What you are asked to do: For each line below that contains the word "CoGa", return that line.

Material shown:
*** Block opens ***

DFT results

Within r2SCAN+D4, AuPTe [P2_12_12_1, #19] is found to have a density ρ of 7.87 g/cc and a decomposition energy (negative if stable) of 134 meV/atom. Within HSE06 hybrid DFT, PbF2 [P2_1/m, #11] is found to have a formation energy from the elements of -2.4 eV/atom. In experiments on PbF2 (phase not stated), the formation enthalpy is -158.5 kcal/mol (single crystal, 298 K). GdTaVO6 [P2_1, #4] was studied in r2SCAN meta-GGA, where its maximum on-site magnetic moment equals 6.86 Bohr magnetons, its magnetisation μ_0M equals 0.00 T and its energy of the lowest non-ferromagnetic order relative to the ferromagnetic state equals -3 meV per magnetic atom. Mn2Ni4GaSn [P4/mmm, #123] was studied in r2SCAN meta-GGA, where its net spin moment equals 1.2 Bohr magnetons per atom. Within r2SCAN+rVV10, RbCuSb2Te4 [R3m, #160] is found to have a net spin moment of 0.0 Bohr magnetons per atom. Within r2SCAN+U, CeCoPa2O8 [I4/mmm, #139] is found to have an atomic volume of 13 Å³/atom. Within HSEsol, MgPo [Fm-3m, #225] is found to have a net spin moment of 0.0 Bohr magnetons per atom. Within r2SCAN meta-GGA, Ga2ZrO4 [P2/m] is found to have a formation energy from the elements of -2.5 eV/atom. KCu2Mg2V3O12 [C2/c, #15] was studied in r2SCAN meta-GGA, where its atomic volume equals 12 Å³/atom. Measurements on it find a volume of 12.31 Å³/atom (diffraction). Within r2SCAN+rVV10, Sr(OH)2·2H2O [Aea2] is found to have an atomic volume of 9 Å³/atom. monoclinic Ba2TiO4 was studied in r2SCANh, where its formation energy from the elements equals -3.3 eV/atom. Experimentally, Ba2TiO4 (P21/c) has a formation enthalpy of -2243 kJ/mol (298 K). KNa2LiBe2F8 [P-3m1, #164] was studied in the Bethe-Salpeter equation (on r2SCAN's bands), where its BSE binding energy of the lowest singlet exciton equals 1.928 eV, its first bright exciton energy above S_1 equals 0.000 meV, its energy spacing from the lowest singlet exciton (S_1) to the first nondark one equals 0.000 meV, its total oscillator strength per unit volume of the lowest-energy bright exciton equals 2.20 per nm³, its f_osc (first bright exciton, optimal polarization) equals 3.3 per nm³ and its singlet–triplet energy gap ΔE_ST equals 245.8 meV. Within DFT (PBE), LiPd3 [Pm-3m] is found to have an atomic volume of 15 Å³/atom. CsCdAs [P6_3/mmc, #194] was studied in Slack's formula on r2SCAN+rVV10's elastic constants, where its κ_L (Slack, 300 K) equals 3.7 W/mK. KCu3S2 [C2/m, #12] was studied in DFT (PBE), where its density ρ equals 4.43 g/cc, its decomposition energy (negative if stable) equals 56 meV/atom and its cohesive energy (E_coh) equals 3.40 eV/atom. In the lab, KCu3S2 (C2/m) shows a density of 4.46 g/cm³ (CsAg3S2 type, X-ray density, X-ray diffraction). InGaTe5 [I-4, #82] was studied in HSE06 hybrid DFT, where its calculated min. direct gap equals 1.54 eV. Within r2SCAN meta-GGA, Be4GaNTe4 [I-4, #82] is found to have a formation energy from the elements of -0.5 eV/atom. Within r2SCAN+rVV10, Cs2AgCuF8 [Immm, #71] is found to have a net spin moment of 0.0 Bohr magnetons per atom. Within DFT (PBEsol), AgAsO3 [P-1, #2] is found to have a net spin moment of 0.0 Bohr magnetons per atom. Within r2SCAN+U, Fe2O(PO4) [C2/c, #15] is found to have a maximum altermagnetic splitting ΔE_max of 0.55 eV, an average altermagnetic spin splitting of 0.192 eV and an altermagnetic (AM) stabilisation energy ΔE = min(E_non-AM) − min(E_AM) of 25.7 meV per magnetic atom. La4Y2O9 [C2/m, #12] was studied in DFT (PBE), where its calculated E_gap equals 3.5 eV. Within DFT (PBE), TmPt3B [P4mm, #99] is found to have an atomic volume of 16 Å³/atom. Within r2SCAN+rVV10, monoclinic K3YF6 is found to have a density ρ of 2.94 g/cc, a decomposition energy (negative if stable) of 34 meV/atom and a cohesive energy (E_coh) of 4.85 eV/atom. Na2CuAlAs2 [P-4m2, #115] was studied in r2SCAN meta-GGA, where its net spin moment equals 0.0 Bohr magnetons per atom.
As measured, CoGa (Pm-3m) has a formation enthalpy of -71 kJ/mol (B2).
Task: estimate the PBE result for B2 CoGa in Pm-3m.
Answer: formation energy -0.25 eV/atom

Q: What does WC give for hexagonal SnFe₂Si in P-6m2, No. 187 (remark: doubtful: it includes the strain energy of another functional's geometry)?
A: The formation energy is -0.12 eV/atom.

Task: estimate the optB88-vdW result for rhombohedral Mn₃RuS₈ in R-3, No. 148 (remark: doubtful: it includes the strain energy of another functional's geometry).
Answer: formation energy -0.66 eV/atom

Q: What does PBE+D3(BJ) give for trigonal SnNbS₄ in P-3m1, No. 164?
A: The formation energy is -0.80 eV/atom.

Task: estimate the LDA result for trigonal ReWS₂Se₂ in P3m1, No. 156 (remark: doubtful: it includes the strain energy of another functional's geometry).
Answer: formation energy -0.56 eV/atom

Q: What does PBE+D3(BJ) give for trigonal In₈Te₂Se₃S₃ in P3m1, No. 156?
A: The formation energy is -0.45 eV/atom.

Task: estimate the SevenNet-l3i5 (machine-learned potential) result for LuAl2GaO6 in R3.
Answer: formation energy -2.83 eV/atom

Q: What does MACE-MPA-0 (machine-learned potential) give for orthorhombic PdPtSi₂ in Pmn2₁, No. 31?
A: The formation energy is -0.63 eV/atom.

In the lab, GeSb2Te4 (phase not stated) shows a formation enthalpy of -92 kJ/mol.
Q: What does LDA give for tetragonal GeSb₂Te₄ in I-4m2, No. 119?
A: The formation energy is 0.00 eV/atom.

Q: What does r²SCAN give for trigonal MoTiN₂ in P-3m1, No. 164?
A: The formation energy is -1.15 eV/atom.

Q: What does LAK give for monoclinic Sn₂O₃ in P2₁/c, No. 14?
A: The formation energy is -1.70 eV/atom.

Task: estimate the vdW-DF-C09 result for trigonal ReVS₃Te in P3m1, No. 156 (remark: doubtful: it includes the strain energy of another functional's geometry).
Answer: formation energy -0.68 eV/atom

Experimentally, Sc2O3 (Ia-3) has a formation enthalpy of -1905 kJ/mol.
Task: estimate the SevenNet-l3i5 (machine-learned potential) result for trigonal Sc₂O₃ in P-3m1, No. 164.
Answer: formation energy -3.43 eV/atom

Q: What does PBEsol give for Ga2Cu in P4/mmm (remark: doubtful: it includes the strain energy of another functional's geometry)?
A: The formation energy is 0.02 eV/atom.

Q: What does PBEsol give for tetragonal Hg₄S₃Te in I-42m, No. 121 (I-42m site ordering)?
A: The formation energy is -0.15 eV/atom.

Task: estimate the PBE+D3(BJ) result for 1T-TaSe2 in P-3m1.
Answer: formation energy -0.80 eV/atom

Simulation summary

According to DFT-PBE, CuAlSiSe₄ (space group I4̄) (ε_biax = -1.5% in the (001) plane) has an energy relative to the unstrained cell of 2.085 meV/atom and a mean in-plane stress, positive in tension of -1.007 GPa.
According to PET-OMat-S (machine-learned potential), AgCu₂Sn (space group Pmm2) (under uniaxial strain of -0.75% in the [001] direction) has an energy relative to the unstrained cell of 0.109 meV/atom and a uniaxial stress, positive in tension of -0.278 GPa.
According to MACE-MPA-0 (machine-learned potential), TiWSi₄ (space group Amm2) (under uniaxial strain of -1.2% in the [001] direction) (remark: doubtful: it relaxed to a cell whose proportions differ from the given one's by over 8%) has an energy relative to the unstrained cell of 0.745 meV/atom and a uniaxial stress, positive in tension of -1.428 GPa.
At the CHGNet 0.3.0 (machine-learned potential) level, Pb₂ZrHfO₆ (space group Pmm2) (under uniaxial strain of -0.8% in the [001] direction) shows an energy relative to the unstrained cell of 0.343 meV/atom and a uniaxial stress, positive in tension of -0.921 GPa.
According to MACE-MPA-0 (machine-learned potential), CoNi₄Si₁₀ (space group I4/mmm) (+1% equibiaxial strain in (001), other strain components zero) has an energy relative to the unstrained cell of 2.979 meV/atom and a mean in-plane stress, positive in tension of 3.456 GPa.
According to GFN1-xTB (tight binding), In₃P₂As (space group Cm) (ε_biax = -2% in the (001) plane) has an energy relative to the unstrained cell of 6.683 meV/atom and a mean in-plane stress, positive in tension of -1.973 GPa.
At the PET-OMat-S (machine-learned potential) level, ZrTa6C7 (space group R-3m) (+1.5% biaxial strain in the (0001) plane, other dimensions held) shows an energy relative to the unstrained cell of 10.55 meV/atom and a mean in-plane stress, positive in tension of 9.583 GPa.
At the PET-OMat-S+D3(BJ) (machine-learned potential) level, 1T-HfSe₂ (ε_biax = -0.5% in the (0001) plane) shows an energy relative to the unstrained cell of 0.520 meV/atom and a mean in-plane stress, positive in tension of -0.713 GPa.
According to DFT-PBE, Ta₂TiC₃ (space group P3̄m1) (ε_biax = -0.75% in the (112̄0) plane) has an energy relative to the unstrained cell of 2.466 meV/atom and a mean in-plane stress, positive in tension of -4.832 GPa.
At the MACE-MPA-0 (machine-learned potential) level, SnSiO₄ (space group Cmmm) (under +1.5% shear between [010] and [100]) shows an energy relative to the unstrained cell of 0.518 meV/atom and a shear stress of 1.086 GPa.
At the MEAM (force field) level, CoNi₂ (space group P3̄m1) (under +4.5% shear between [11̄00] and [0001]) shows an energy relative to the unstrained cell of 5.404 meV/atom and a shear stress of 3.449 GPa.
According to PET-OMat-S (machine-learned potential), baddeleyite-type TiO₂ (ε_biax = -0.5% in the (010) plane) has an energy relative to the unstrained cell of 0.361 meV/atom and a mean in-plane stress, positive in tension of -1.218 GPa.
the reaction Ru(cymene)* → Ru(cyclo[C(CH(CH2)(CH3))CHCHC(CH3)CHCH])* + H* on Ru(10-15) (cymene: p-cymene) was studied in RPBE//rev-vdW-DF2 (remark: this method puts whole depositions too far uphill), where its reaction energy (each species adsorbed separately) equals -0.36 eV.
hexagonal MoSbBr in P-6m2, hexagonal, pressurized to 3 GPa by PBE+D3(BJ) -> N(E) within ~0.2 eV of E_F 0.962 states/eV per atom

*** Block closes ***

Answer box:
As measured, CoGa (Pm-3m) has a formation enthalpy of -71 kJ/mol (B2).
Task: estimate the PBE result for B2 CoGa in Pm-3m.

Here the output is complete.